Most people no longer believe in Absolute Truth because our time is a time of pluralism, and no matter how many times the starkly obvious logistical flaw of pluralism (or tolerance) is exposed – that is, the moment you say everyone can have their own truth, you are asserting a claim on truth which is absolute – the average intellectual pushes blindly forward toward a future he or she expects to be all green with love and acceptance.
Why? If you’re starting to have strongly negative feelings, I implore you to try the following: forget that you and I may embrace totally different worldviews and take an objective look at what I just said. Reread it. Pluralism cannot work, and to say otherwise is to denigrate the Reason you so cherish and claim to employ.
Here’s why this happens: It feels right! It just does, doesn’t it? I really want tolerance to work, too, sometimes. I want to believe that everyone can believe what they want and it’ll all work out. “If it makes you happy, it can’t be that bad,” right?
Well, wait a minute. Doesn’t that philosophy encourage the consumerism we all claim to hate? And that’s just one example. How about pedophilia? Oppressive dictatorships? We would call the pleasure these offenders experience twisted, but we gave up the right to say so at the door of broadmindedness.
(I understand that the tolerance camp’s prima regula is that it’s only ok as long as you’re not hurting anyone else, but, honestly, I’ve been at this for three hours now and I don’t have the energy or desire to address the inherent problems of this qualification.

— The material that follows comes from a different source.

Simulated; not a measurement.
{"series": "Permittivity and gap: rock-salt MgO with n times 1 Be for Mg, with its cations in a quasi-random order, as a (001) film clamped to the lattice of NbN", "what_changes": "the share", "about": "These values are gathered from the members' own records, and the series may have further members that aren't given here. A pair of members is compared in the methods that have both. The methods disagree on it if two put it in opposite orders, each by more than any stated margin, and it's otherwise too close to tell if one is within that margin. Signs are counted likewise. A percentage is null where the mean size is within the margin. Agreement between methods doesn't show that they're right.", "quantities": [{"quantity": "1000 over the static permittivity normal to the film", "methods_and_checks": [{"for": ["n = 0"], "about": "DFT in VASP at 0 K, in small ordered cells, from structures that the learned potential PET-MAD proposed. Each functional has its own relaxations. Of the checks against measurements that bear on such cells, r²SCAN+rVV10 passed 2 and missed 1, as the members' records say. Measured films of about Mg₁₃Be₃O₁₆ have a permittivity of 18 (Lee and others), nearly twice MgO's, which this method misses: r²SCAN+rVV10 gives about 9.6, against MgO's 9.5."}, {"for": ["n = 1 in 16 formula units, Mg₁₅BeO₁₆", "n = 2 in 16 formula units, Mg₁₄Be₂O₁₆", "n = 4 in 16 formula units, Mg₁₂Be₄O₁₆"], "about": "DFT in VASP at 0 K, in small ordered cells, from structures that the learned potential PET-MAD proposed. Each functional has its own relaxations. Of the checks against measurements that bear on such cells, r²SCAN+rVV10 passed 2 and missed 2, as the members' records say. It missed the check of changes with doping and alloying. A doped cell is one arrangement in one shape of cell, either of which can decide the sign of a change. Measured films of about Mg₁₃Be₃O₁₆ have a permittivity of 18 (Lee and others), nearly twice MgO's, which this method misses: r²SCAN+rVV10 gives about 9.6, against MgO's 9.5."}], "members": [{"member": "n = 0", "r²SCAN+rVV10": 148.1, "PBEsol": 133.4, "LDA": 145.7}, {"member": "n = 1 in 16 formula units, Mg₁₅BeO₁₆", "note": "By formal charges, its ions' shifts give a polarisation in µC/cm² of 14.6 in r²SCAN+rVV10, 13.8 in PBEsol and 13.9 in the LDA.", "r²SCAN+rVV10": 137.8, "PBEsol": 124.0, "LDA": 128.1}, {"member": "n = 2 in 16 formula units, Mg₁₄Be₂O₁₆", "note": "By formal charges, its ions' shifts give a polarisation in µC/cm² of 22 in r²SCAN+rVV10, 21.2 in PBEsol and 21.4 in the LDA.", "r²SCAN+rVV10": 137.3, "PBEsol": 125.4, "LDA": 130.2}, {"member": "n = 4 in 16 formula units, Mg₁₂Be₄O₁₆", "note": "As the cell repeats, its added Be atoms form endless rows of sites under 4 Å apart. By formal charges, its ions' shifts give a polarisation in µC/cm² of 27.6 in r²SCAN+rVV10, 26.5 in PBEsol and 27 in the LDA. Its own record lists a doubt.", "r²SCAN+rVV10": 105.3, "PBEsol": 97.7, "LDA": 106.3}], "agreement": {"margin": 1.0, "all methods": {"on_each_member's_sign": {"agree": 4, "disagree": 0}, "on_each_pair's_order": {"agree": 5, "disagree": 0, "too_close_to_tell": 1}}, "PBEsol against r²SCAN+rVV10": {"on_each_member's_sign": {"agree": 4, "disagree": 0}, "on_each_pair's_order": {"agree": 5, "disagree": 0, "too_close_to_tell": 1}, "mean_difference": -12.0, "mean_absolute_difference_as_percent_of_the_mean_size": 9.1, "mean_absolute_difference_in_changes_between_members_as_percent_of_their_mean_size": 18.0}, "LDA against r²SCAN+rVV10": {"on_each_member's_sign": {"agree": 4, "disagree": 0}, "on_each_pair's_order": {"agree": 5, "disagree": 0, "too_close_to_tell": 1}, "mean_difference": -4.55, "mean_absolute_difference_as_percent_of_the_mean_size": 3.8, "mean_absolute_difference_in_changes_between_members_as_percent_of_their_mean_size": 28.5}}}, {"quantity": "1000 over the mean static permittivity", "methods_and_checks": [{"for": ["n = 0"], "about": "DFT in VASP at 0 K, in small ordered cells, from structures that the learned potential PET-MAD proposed. Each functional has its own relaxations. Of the checks against measurements that bear on such cells, r²SCAN+rVV10 passed 2 and missed 1, as the members' records say. Measured films of about Mg₁₃Be₃O₁₆ have a permittivity of 18 (Lee and others), nearly twice MgO's, which this method misses: r²SCAN+rVV10 gives about 9.6, against MgO's 9.5."}, {"for": ["n = 1 in 16 formula units, Mg₁₅BeO₁₆", "n = 2 in 16 formula units, Mg₁₄Be₂O₁₆", "n = 4 in 16 formula units, Mg₁₂Be₄O₁₆"], "about": "DFT in VASP at 0 K, in small ordered cells, from structures that the learned potential PET-MAD proposed. Each functional has its own relaxations. Of the checks against measurements that bear on such cells, r²SCAN+rVV10 passed 2 and missed 2, as the members' records say. It missed the check of changes with doping and alloying. A doped cell is one arrangement in one shape of cell, either of which can decide the sign of a change. Measured films of about Mg₁₃Be₃O₁₆ have a permittivity of 18 (Lee and others), nearly twice MgO's, which this method misses: r²SCAN+rVV10 gives about 9.6, against MgO's 9.5."}], "members": [{"member": "n = 0", "r²SCAN+rVV10": 62.6, "PBEsol": 68.3, "LDA": 67.4}, {"member": "n = 1 in 16 formula units, Mg₁₅BeO₁₆", "note": "By formal charges, its ions' shifts give a polarisation in µC/cm² of 14.6 in r²SCAN+rVV10, 13.8 in PBEsol and 13.9 in the LDA.", "r²SCAN+rVV10": 62.9, "PBEsol": 68.0, "LDA": 66.4}, {"member": "n = 2 in 16 formula units, Mg₁₄Be₂O₁₆", "note": "By formal charges, its ions' shifts give a polarisation in µC/cm² of 22 in r²SCAN+rVV10, 21.2 in PBEsol and 21.4 in the LDA.", "r²SCAN+rVV10": 67.1, "PBEsol": 70.9, "LDA": 70.1}, {"member": "n = 4 in 16 formula units, Mg₁₂Be₄O₁₆", "note": "As the cell repeats, its added Be atoms form endless rows of sites under 4 Å apart. By formal charges, its ions' shifts give a polarisation in µC/cm² of 27.6 in r²SCAN+rVV10, 26.5 in PBEsol and 27 in the LDA. Its own record lists a doubt.", "r²SCAN+rVV10": 68.6, "PBEsol": 73.8, "LDA": 73.8}], "agreement": {"margin": 0.6, "all methods": {"on_each_member's_sign": {"agree": 4, "disagree": 0}, "on_each_pair's_order": {"agree": 5, "disagree": 0, "too_close_to_tell": 1}}, "PBEsol against r²SCAN+rVV10": {"on_each_member's_sign": {"agree": 4, "disagree": 0}, "on_each_pair's_order": {"agree": 5, "disagree": 0, "too_close_to_tell": 1}, "mean_difference": 4.95, "mean_absolute_difference_as_percent_of_the_mean_size": 7.6, "mean_absolute_difference_in_changes_between_members_as_percent_of_their_mean_size": 26.1}, "LDA against r²SCAN+rVV10": {"on_each_member's_sign": {"agree": 4, "disagree": 0}, "on_each_pair's_order": {"agree": 5, "disagree": 0, "too_close_to_tell": 1}, "mean_difference": 4.13, "mean_absolute_difference_as_percent_of_the_mean_size": 6.3, "mean_absolute_difference_in_changes_between_members_as_percent_of_their_mean_size": 35.6}}}, {"quantity": "the permittivity between fields of ±1 MV/cm normal to the film", "methods_and_checks": [{"for": ["n = 0"], "about": "DFT in VASP at 0 K, in small ordered cells, from structures that the learned potential PET-MAD proposed. Each functional has its own relaxations. For such cells it has no check against measurements."}, {"for": ["n = 1 in 16 formula units, Mg₁₅BeO₁₆", "n = 2 in 16 formula units, Mg₁₄Be₂O₁₆", "n = 4 in 16 formula units, Mg₁₂Be₄O₁₆"], "about": "DFT in VASP at 0 K, in small ordered cells, from structures that the learned potential PET-MAD proposed. Each functional has its own relaxations. For such cells it has no check against measurements. A doped cell is one arrangement in one shape of cell, either of which can decide the sign of a change."}], "members": [{"member": "n = 0", "r²SCAN+rVV10": 6.74, "PBEsol": 7.5, "LDA": 6.85}, {"member": "n = 1 in 16 formula units, Mg₁₅BeO₁₆", "r²SCAN+rVV10": 7.26, "PBEsol": 8.07, "LDA": 7.82}, {"member": "n = 2 in 16 formula units, Mg₁₄Be₂O₁₆", "r²SCAN+rVV10": 7.29, "PBEsol": 7.98, "LDA": 7.69}, {"member": "n = 4 in 16 formula units, Mg₁₂Be₄O₁₆", "note": "As the cell repeats, its added Be atoms form endless rows of sites under 4 Å apart. Its own record lists a doubt.", "r²SCAN+rVV10": 9.52, "PBEsol": 10.2, "LDA": 9.42}], "agreement": {"margin": 0.3, "all methods": {"on_each_member's_sign": {"agree": 4, "disagree": 0}, "on_each_pair's_order": {"agree": 5, "disagree": 0, "too_close_to_tell": 1}}, "PBEsol against r²SCAN+rVV10": {"on_each_member's_sign": {"agree": 4, "disagree": 0}, "on_each_pair's_order": {"agree": 5, "disagree": 0, "too_close_to_tell": 1}, "mean_difference": 0.735, "mean_absolute_difference_as_percent_of_the_mean_size": 9.5, "mean_absolute_difference_in_changes_between_members_as_percent_of_their_mean_size": 5.5}, "LDA against r²SCAN+rVV10": {"on_each_member's_sign": {"agree": 4, "disagree": 0}, "on_each_pair's_order": {"agree": 5, "disagree": 0, "too_close_to_tell": 1}, "mean_difference": 0.243, "mean_absolute_difference_as_percent_of_the_mean_size": 3.8, "mean_absolute_difference_in_changes_between_members_as_percent_of_their_mean_size": 27.1}}}, {"quantity": "the gap, in eV", "methods_and_checks": [{"for": ["n = 0"], "about": "DFT in VASP at 0 K, in small ordered cells, from structures that the learned potential PET-MAD proposed. Each functional has its own relaxations, but for the hybrids and any G₀W₀, which are on the r²SCAN+rVV10 structures. Of the checks against measurements that bear on such cells, HSE06 passed 1 and missed none, as the members' records say."}, {"for": ["n = 1 in 16 formula units, Mg₁₅BeO₁₆", "n = 2 in 16 formula units, Mg₁₄Be₂O₁₆", "n = 4 in 16 formula units, Mg₁₂Be₄O₁₆"], "about": "DFT in VASP at 0 K, in small ordered cells, from structures that the learned potential PET-MAD proposed. Each functional has its own relaxations, but for the hybrids and any G₀W₀, which are on the r²SCAN+rVV10 structures. Of the checks against measurements that bear on such cells, HSE06 passed 1 and missed none, as the members' records say. A doped cell is one arrangement in one shape of cell, either of which can decide the sign of a change."}], "members": [{"member": "n = 0", "r²SCAN+rVV10": 4.91, "PBEsol": 4.05, "LDA": 4.3, "HSE06": 5.78, "dielectric-dependent hybrid": 7.1, "G₀W₀": 6.8}, {"member": "n = 1 in 16 formula units, Mg₁₅BeO₁₆", "r²SCAN+rVV10": 4.85, "PBEsol": 3.99, "LDA": 4.24, "HSE06": 5.74, "dielectric-dependent hybrid": 7.05}, {"member": "n = 2 in 16 formula units, Mg₁₄Be₂O₁₆", "r²SCAN+rVV10": 4.86, "PBEsol": 3.99, "LDA": 4.24, "HSE06": 5.78, "dielectric-dependent hybrid": 7.12}, {"member": "n = 4 in 16 formula units, Mg₁₂Be₄O₁₆", "note": "As the cell repeats, its added Be atoms form endless rows of sites under 4 Å apart. Its own record lists a doubt.", "r²SCAN+rVV10": 5.07, "PBEsol": 4.2, "LDA": 4.45, "HSE06": 6.04, "dielectric-dependent hybrid": 7.44}], "agreement": {"margin": 0.02, "all methods": {"on_each_member's_sign": {"agree": 4, "disagree": 0}, "on_each_pair's_order": {"agree": 4, "disagree": 0, "too_close_to_tell": 2}}, "PBEsol against r²SCAN+rVV10": {"on_each_member's_sign": {"agree": 4, "disagree": 0}, "on_each_pair's_order": {"agree": 5, "disagree": 0, "too_close_to_tell": 1}, "mean_difference": -0.865, "mean_absolute_difference_as_percent_of_the_mean_size": 17.6, "mean_absolute_difference_in_changes_between_members_as_percent_of_their_mean_size": 5.6}, "LDA against r²SCAN+rVV10": {"on_each_member's_sign": {"agree": 4, "disagree": 0}, "on_each_pair's_order": {"agree": 5, "disagree": 0, "too_close_to_tell": 1}, "mean_difference": -0.615, "mean_absolute_difference_as_percent_of_the_mean_size": 12.5, "mean_absolute_difference_in_changes_between_members_as_percent_of_their_mean_size": 5.6}, "HSE06 against r²SCAN+rVV10": {"on_each_member's_sign": {"agree": 4, "disagree": 0}, "on_each_pair's_order": {"agree": 4, "disagree": 0, "too_close_to_tell": 2}, "mean_difference": 0.913, "mean_absolute_difference_as_percent_of_the_mean_size": 18.5, "mean_absolute_difference_in_changes_between_members_as_percent_of_their_mean_size": 46.5}, "dielectric-dependent hybrid against r²SCAN+rVV10": {"on_each_member's_sign": {"agree": 4, "disagree": 0}, "on_each_pair's_order": {"agree": 4, "disagree": 0, "too_close_to_tell": 2}, "mean_difference": 2.25, "mean_absolute_difference_as_percent_of_the_mean_size": 45.8, "mean_absolute_difference_in_changes_between_members_as_percent_of_their_mean_size": 84.5}}}]}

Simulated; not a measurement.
{"material": "Nb5Ga3", "space_group": "I4/mcm (140)", "method": "Plane-wave PAW DFT in our DFT code, on a perfect, fully ordered crystal, which may really be disordered, or stable only at another pressure or temperature. The main method, r²SCAN, relaxed it at 0 K within its space group, and searched its primitive cell for a lower electronic or magnetic state. Its Fermi surface is in r²SCAN, PBEsol, LAK (the meta-GGA of Lebeda, Aschebrock and Kümmel), HSE06 and r²SCAN with spin–orbit coupling, all from that structure and any moments, with no further search. Spin–orbit coupling is left out unless it's named. The interpolated bands were cut into sheets at a row of energies, for a thermal mean at 295 K, and Chambers's formula was summed over the electrons' semiclassical orbits on them, without magnetic breakdown. Except in any section on phonons, the scattering isn't calculated. Every state is assumed to have either the same mean free path λ or the same relaxation time, whose size then cancels from the weak-field Hall coefficient. In r²SCAN, PBEsol, LAK, HSE06 and r²SCAN with spin–orbit coupling the sheets are the program's coarser ones, since the run with the usual ones failed.", "definitions": "The Hall tensor R is that of E = (R B) × J, and is negative for electrons. Its mean is a third of its trace. The Hall density is 1/|eR|, from that mean, and counts the carriers only for a single round pocket. ρλ is the resistivity times an equal path, and its mean is that of the mean conductivity. The Hall mobility is the size of the mean R over the mean resistivity, so in an anisotropic metal it mixes directions. It's left out where the anisotropy is extreme, or puts it above the mobility for every choice of axes. The ballistic conductance is per area of the named plane. x lies along a, y in the plane of a and b, and z at right angles to both.", "tests": "Our tests, as shares of a Hall tensor's largest component (or of 0.5e-10 m³/C, if that is more), for assumed scattering: in the main method, finer meshes and sheets moved 4,153 metals' tensors at 0 K by a median 0.2%, nine in ten by 1% or less, and the worst by 56%. Coarser sheets, which stand in where the usual ones fail, moved about 60 mostly small cells' at 295 K by a median of under 1% (the larger ones' by under 2%), and by up to 13%, but for 145% in the most anisotropic. In PBEsol, VASP with BoltzTraP2 repeated 128 cells of up to 8 atoms within a median 3% for equal paths and 5% for equal times, though a tenth were over about 20% off, and the worst 74%. The finer settings moved the mean transverse magnetoresistance at 100 T nm by a median 0.3% of itself and up to 10%, and the coarser ones by up to 7%, where it's over 0.001%. HSE06's k-mesh is twice as coarse as the others', and neither it nor the phonons' meshes were tested.", "lab_check": "Our Hall coefficients missed their lab check, which was fixed beforehand for equal paths. In 15 nonmagnetic compounds at room temperature, two of them silicides and none an aluminide, the main method's differed from the measured ones by a median 61%, with one sign wrong, and 5 of 14 elements' signs were wrong too. For equal times the compounds' differed by 56%, with no sign wrong. With the phonons' own scattering they differed by 39%, with no sign wrong, in the 14 that gave a value. Most of the measurements are of films or were read off figures, and three doubtful ones were left out. Other studies of three of our worst misses, which we looked for only afterwards, differ from those used by up to tenfold and lie nearer to ours, so these figures may overstate our errors up to twofold.", "series": ["The Ga–Nb system: Hall coefficients", "Crystals in I4/mcm with 2+8 Nb and 2+4 X in the primitive cell: Hall coefficients"], "doubts": ["Some of these results are doubtful; see the notes after them."], "with_the_phonons'_scattering": "Its phonons weren't calculated, so its stability is unchecked too.", "Hall_coefficient_at_295_K_for_assumed_scattering_1e-10_m3_C": {"r²SCAN": {"equal_mean_free_paths": {"field along a": 1.16, "field along c": -0.723, "mean": 0.529}, "equal_relaxation_times": {"field along a": 3.29, "field along c": 0.796, "mean": 2.46}}, "PBEsol": {"equal_mean_free_paths": {"field along a": 0.418, "field along c": -2.46, "mean": -0.54}, "equal_relaxation_times": {"field along a": 3.13, "field along c": -1.17, "mean": 1.69}}, "LAK": {"equal_mean_free_paths": {"field along a": 2.06, "field along c": 2.02, "mean": 2.04}, "equal_relaxation_times": {"field along a": 3.39, "field along c": 2.87, "mean": 3.22}}, "HSE06": {"equal_mean_free_paths": {"field along a": 2.5, "field along c": 0.474, "mean": 1.82}, "equal_relaxation_times": {"field along a": 3.14, "field along c": 2.92, "mean": 3.07}}, "r²SCAN with spin–orbit coupling": {"equal_mean_free_paths": {"field along a": 1.52, "field along c": -0.65, "mean": 0.796}, "equal_relaxation_times": {"field along a": 3.68, "field along c": 0.623, "mean": 2.66}}}, "its_mean_for_equal_paths": {"sign": "The methods disagree on its sign.", "range_across_methods_1e-10_m3_C": 2.58, "as_percent_of_their_mean_size": 230.0, "equal_times_give_the_opposite_sign_in": ["PBEsol"]}, "from_that_mean": {"r²SCAN": {"sign": "as of holes", "Hall_density_1e22_per_cm3": 11.8, "Hall_density_per_atom": 1.98, "Hall_mobility_for_each_nm_of_path_cm2_V_s": 0.241}, "LAK": {"sign": "as of holes", "Hall_density_1e22_per_cm3": 3.06, "Hall_density_per_atom": 0.514, "Hall_mobility_for_each_nm_of_path_cm2_V_s": 0.923}, "HSE06": {"sign": "as of holes", "Hall_density_1e22_per_cm3": 3.42, "Hall_density_per_atom": 0.575, "Hall_mobility_for_each_nm_of_path_cm2_V_s": 0.805}, "r²SCAN with spin–orbit coupling": {"sign": "as of holes", "Hall_density_1e22_per_cm3": 7.85, "Hall_density_per_atom": 1.32, "Hall_mobility_for_each_nm_of_path_cm2_V_s": 0.354}}, "by_band_in_r²SCAN_for_equal_paths": {"about": "The bands near the Fermi level, upwards in energy, but for those with next to no part. Two that a screw axis sticks together on a face of the zone count as one.", "bands": [{"percent_of_the_conductivity": 12.2, "part_of_the_mean_Hall_coefficient_1e-10_m3_C": 2.52}, {"percent_of_the_conductivity": 37.6, "part_of_the_mean_Hall_coefficient_1e-10_m3_C": 4.78}, {"percent_of_the_conductivity": 46.4, "part_of_the_mean_Hall_coefficient_1e-10_m3_C": -5.05}, {"percent_of_the_conductivity": 3.7, "part_of_the_mean_Hall_coefficient_1e-10_m3_C": -1.55}, {"percent_of_the_conductivity": 0.2, "part_of_the_mean_Hall_coefficient_1e-10_m3_C": -0.165}]}, "magnetoresistance": {"about": "The rise of the resistivity in a field, in % and to no finer than 0.001, for equal paths. It depends only on the field times the path. A mean is over fields and currents along x, y and z. These values have no lab check.", "transverse_mean": {"r²SCAN": {"100 T nm": 3.7, "1000 T nm": 71.0}, "PBEsol": {"100 T nm": 4.0, "1000 T nm": 78.0}, "LAK": {"100 T nm": 3.5, "1000 T nm": 68.0}, "HSE06": {"100 T nm": 3.5, "1000 T nm": 69.0}, "r²SCAN with spin–orbit coupling": {"100 T nm": 3.3, "1000 T nm": 70.0}}, "longitudinal_mean": {"r²SCAN": {"100 T nm": 2.0, "1000 T nm": 24.0}, "PBEsol": {"100 T nm": 2.0, "1000 T nm": 24.0}, "LAK": {"100 T nm": 2.0, "1000 T nm": 24.0}, "HSE06": {"100 T nm": 2.0, "1000 T nm": 24.0}, "r²SCAN with spin–orbit coupling": {"100 T nm": 1.6, "1000 T nm": 22.0}}, "in_r²SCAN_at_100_T_nm": {"field along x": {"current along x": 2.6, "current along y": 5.5, "current along z": 2.2}, "field along y": {"current along x": 5.5, "current along y": 2.6, "current along z": 2.2}, "field along z": {"current along x": 3.3, "current along y": 3.3, "current along z": 0.84}}}, "Fermi_surface": {"r²SCAN": {"rho_lambda_1e-16_ohm_m2": {"along a": 31.6, "along c": 13.6, "mean": 22.0}, "mean_speed_1e5_m_s": 3.47, "ballistic_conductance_1e15_S_m2": {"(001)": 0.441, "(100)": 0.254, "(110)": 0.255, "(101)": 0.426, "(111)": 0.411}}, "PBEsol": {"rho_lambda_1e-16_ohm_m2": {"along a": 31.4, "along c": 13.5, "mean": 21.7}, "mean_speed_1e5_m_s": 3.12, "ballistic_conductance_1e15_S_m2": {"(001)": 0.449, "(100)": 0.257, "(110)": 0.257, "(101)": 0.432, "(111)": 0.415}}, "LAK": {"rho_lambda_1e-16_ohm_m2": {"along a": 31.8, "along c": 13.8, "mean": 22.1}, "mean_speed_1e5_m_s": 3.63, "ballistic_conductance_1e15_S_m2": {"(001)": 0.437, "(100)": 0.252, "(110)": 0.254, "(101)": 0.423, "(111)": 0.408}}, "HSE06": {"rho_lambda_1e-16_ohm_m2": {"along a": 32.9, "along c": 14.0, "mean": 22.7}, "mean_speed_1e5_m_s": 4.36, "ballistic_conductance_1e15_S_m2": {"(001)": 0.428, "(100)": 0.243, "(110)": 0.246, "(101)": 0.414, "(111)": 0.4}}, "r²SCAN with spin–orbit coupling": {"rho_lambda_1e-16_ohm_m2": {"along a": 32.4, "along c": 13.9, "mean": 22.5}, "mean_speed_1e5_m_s": 3.38, "ballistic_conductance_1e15_S_m2": {"(001)": 0.431, "(100)": 0.248, "(110)": 0.25, "(101)": 0.417, "(111)": 0.402}}}, "at_0_K": {"Hall_coefficient_1e-10_m3_C": {"r²SCAN": {"equal_mean_free_paths": {"field along a": 2.68, "field along c": 2.6, "mean": 2.65}, "equal_relaxation_times": {"field along a": 3.86, "field along c": 1.98, "mean": 3.23}}}, "largest_change_of_a_component_with_finer_meshes_and_sheets_in_r²SCAN": {"equal_mean_free_paths": {"1e-10_m3_C": 0.17, "percent_of_the_largest_component": 6.5}, "equal_relaxation_times": {"1e-10_m3_C": 0.083, "percent_of_the_largest_component": 2.2}}}, "copper_calculated_likewise": {"Hall_coefficient_at_295_K_1e-10_m3_C": {"with_the_phonons'_scattering": {"r²SCAN": -0.399, "PBEsol": -0.389, "RPBE": -0.477}, "equal_mean_free_paths": {"r²SCAN": -0.357, "PBEsol": -0.358, "LAK": -0.35, "HSE06": -0.375}, "equal_relaxation_times": {"r²SCAN": -0.452, "PBEsol": -0.453, "LAK": -0.444, "HSE06": -0.472}}, "transverse_magnetoresistance_at_100_T_nm_percent": {"r²SCAN": 0.027, "PBEsol": 0.027, "LAK": 0.027, "HSE06": 0.028}}, "structure_in_r²SCAN": {"conventional_cell": {"lengths_A": [10.317, 10.317, 5.0548], "angles_deg": [90.0, 90.0, 90.0]}, "primitive_vectors_A": [[-5.1585, 5.1585, 2.5274], [5.1585, -5.1585, 2.5274], [5.1585, 5.1585, -2.5274]], "fractional_sites": [["Nb", 0.75, 0.25, 0.5], ["Nb", 0.25, 0.75, 0.5], ["Nb", 0.2208, 0.0759, 0.2967], ["Nb", 0.7792, 0.9241, 0.7033], ["Nb", 0.0759, 0.7792, 0.8551], ["Nb", 0.9241, 0.2208, 0.1449], ["Nb", 0.7208, 0.4241, 0.1449], ["Nb", 0.2792, 0.5759, 0.8551], ["Nb", 0.5759, 0.7208, 0.2967], ["Nb", 0.4241, 0.2792, 0.7033], ["Ga", 0.25, 0.25, 0.0], ["Ga", 0.75, 0.75, 0.0], ["Ga", 0.6652, 0.1652, 0.8304], ["Ga", 0.3348, 0.8348, 0.1696], ["Ga", 0.1652, 0.3348, 0.5], ["Ga", 0.8348, 0.6652, 0.5]]}, "notes_on_the_results": {"doubts": ["In HSE06 the program warned of a possible lower state, with a gap or unpaired spins, though true metals can get that warning too. None was searched for.", "For a field along at least one axis, the Hall coefficient's sign depends on the scattering.", "At 0 K, finer settings move r²SCAN's Hall tensor for equal paths by over 5% of its largest component.", "In r²SCAN its bands' parts of the mean Hall coefficient for equal paths nearly cancel, so unequal scattering could change even its sign.", "In r²SCAN its ρλ differs 2.3-fold between directions, so a polycrystal's Hall coefficient can lie far from this mean."]}, "run_times": ["r²SCAN relaxation of the crystal, with a search for lower electronic states, in our DFT code (16 atoms): 513 s on 32 vCPUs (AMD EPYC).", "r²SCAN Fermi sheets at 295 K, with their orbits in a magnetic field, in our DFT code, 2 runs (16 atoms): 185 to 204 s each on 16 vCPUs (AMD EPYC 9755, Intel Xeon).", "r²SCAN Fermi sheets at 0 K, with their orbits in a magnetic field, in our DFT code, 2 runs (16 atoms): 110 to 171 s each on 16 vCPUs (Intel Xeon).", "PBEsol Fermi sheets at 295 K, with their orbits in a magnetic field, in our DFT code, 2 runs (16 atoms): 166 to 315 s each on 16 vCPUs (Intel Xeon).", "LAK Fermi sheets at 295 K, with their orbits in a magnetic field, in our DFT code, 2 runs (16 atoms): 83 to 270 s each on 16 vCPUs (AMD EPYC, Intel Xeon).", "HSE06 Fermi sheets at 295 K, with their orbits in a magnetic field, in our DFT code, 2 runs (16 atoms): 140 to 310 s each on 16 vCPUs (Intel Xeon).", "r²SCAN with spin–orbit coupling Fermi sheets at 295 K, with their orbits in a magnetic field, in our DFT code, 2 runs (16 atoms): 261 to 429 s each on 16 vCPUs (AMD EPYC, AMD EPYC 9755)."]}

They are there, I assure you.)
The point, in summary:
Our desires – what we want and feel – have an incredible power, a terrifying power which carries the potential to blind us, not only to the Truth of God, but to truths like the logical fallacy we just briefly examined.
I said at the beginning that I am not the first to think this, and that’s because of the fifth chapter of the Gospel of John. Jesus told the Pharisees with whom he was speaking that they were blinded to the eternal life standing right in front of them because they sought (or desired) glory from one another. They wanted so badly to be held in high esteem, to be well-regarded, to be the first pick on the basketball team during high school gym class, that the Truth to which they thought they’d given their lives passed before their eyes unnoticed and, worse, maligned.
So. Go ask yourself some hard questions.